Members of Dairy Farmers of America (DFA), a major milk supplier to Dean Foods prior to the co-op’s purchase of Dean assets, did not receive the preference action demand letters, according to the organization. As part of the asset purchase agreement and a broad release of claims against each other, Dean Foods released DFA from the potential claims.
“We recently learned that as part of the bankruptcy process, the Dean Foods estate is reaching out to former vendors and suppliers requesting the recovery of funds paid within the 90-day period prior to its filing of bankruptcy,” DFA said in a statement. “DFA does not control the actions or decisions of Dean Foods in its bankruptcy liquidation and was not involved with the decision to pursue these claims.”
“Ultimately, we had no idea that the Dean estate was planning to make these claims against independent producers,” a DFA spokesperson said. “It’s disappointing that they would take this kind of aggressive action against hard-working dairy farm families who supplied them with milk prior to the filing.”

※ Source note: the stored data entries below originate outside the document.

Simulation summary

At the DFT (LDA) level, AlZn2Y [Amm2] (remark: doubtful: it includes the strain energy of another functional's geometry) shows a formation enthalpy of -0.4 eV atom⁻¹.
At the rVV10 level, PbSTe [P63mc] shows a lowest Γ-point phonon frequency excluding acoustic modes (imaginary reported as negative) of -50.16 cm^-1.
At the DFT (LDA) level, MoTiS2Te2 [P3m1] shows a N(E) within ~0.2 eV of EF of 0.408 states/eV per atom.
At the AM05 level, Ga3Cu2 [P-3m1] (+1.5% [0001] uniaxial strain) shows a N(E) within ~0.2 eV of EF of 0.365 states/eV per atom, an E_strain of 1.436 meV/atom and a σ_uniaxial (tensile > 0) of 1.818 GPa.
At the DFT (r2SCAN) level, BaLiOH [P4/nmm] shows a conduction-band effective mass of 0.49 mₑ.
According to M06-SX, SnBe2SiP4 [I-4] (+2% isotropic strain within the (001) plane) has a calculated band gap of 1.9 eV.
According to hybrid DFT (HSE06), Bi2Mn2Ca [P-3m1] (remark: not the ground state) has a net spin moment of 2.0 μB per atom.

Pennsylvania conference call planned
Approximately 100 Pennsylvania dairy farmers were among those receiving the preference action letters, according to the Center for Dairy Excellence (CDE). The CDE is hosting a conference call, Dec. 10, noon-1 p.m. (Eastern time) to provide time-sensitive updates on how dairy farmers should address these claims. Rob Barley and Doug Eberly with the Pennsylvania Milk Marketing Board will provide updates on the Dean Foods bankruptcy and how dairy farmers should navigate any recent requests they have received for payments.
To join the free conference call, dial (978) 990-5000 and then enter access code 553371# when prompted. Text or call (717) 585-0766 to submit questions, or email Zach Myers.
One other unresolved issue relates to Dean payments – or rather failure to make payments – to FMMO pools in spring of 2020, prior to the transfer of Dean assets to new owners. (Read Dean Foods misses FMMO payments.)
At that time, administrators in nine of 11 FMMOs indicated Dean Foods failed to make producer settlement fund payments for milk pooled during April 2020. In addition, Dean owed monies to the FMMOs for producer marketing services, transportation credits and administrative services. No estimate of the payment total for individual or all FMMOs was available.
According to Toby Anekwe, public affairs specialist with the USDA's Ag Marketing Service, Dean Foods was fully regulated in all FMMOs except Arizona and the Pacific Northwest. FMMO administrators and the USDA were working with the U.S. Department of Justice (DOJ) in an attempt to recover money from Dean Foods.
Progressive Dairy reached out to the USDA to determine whether Dean had made delinquent FMMO payments and was referred to the DOJ at this article's deadline.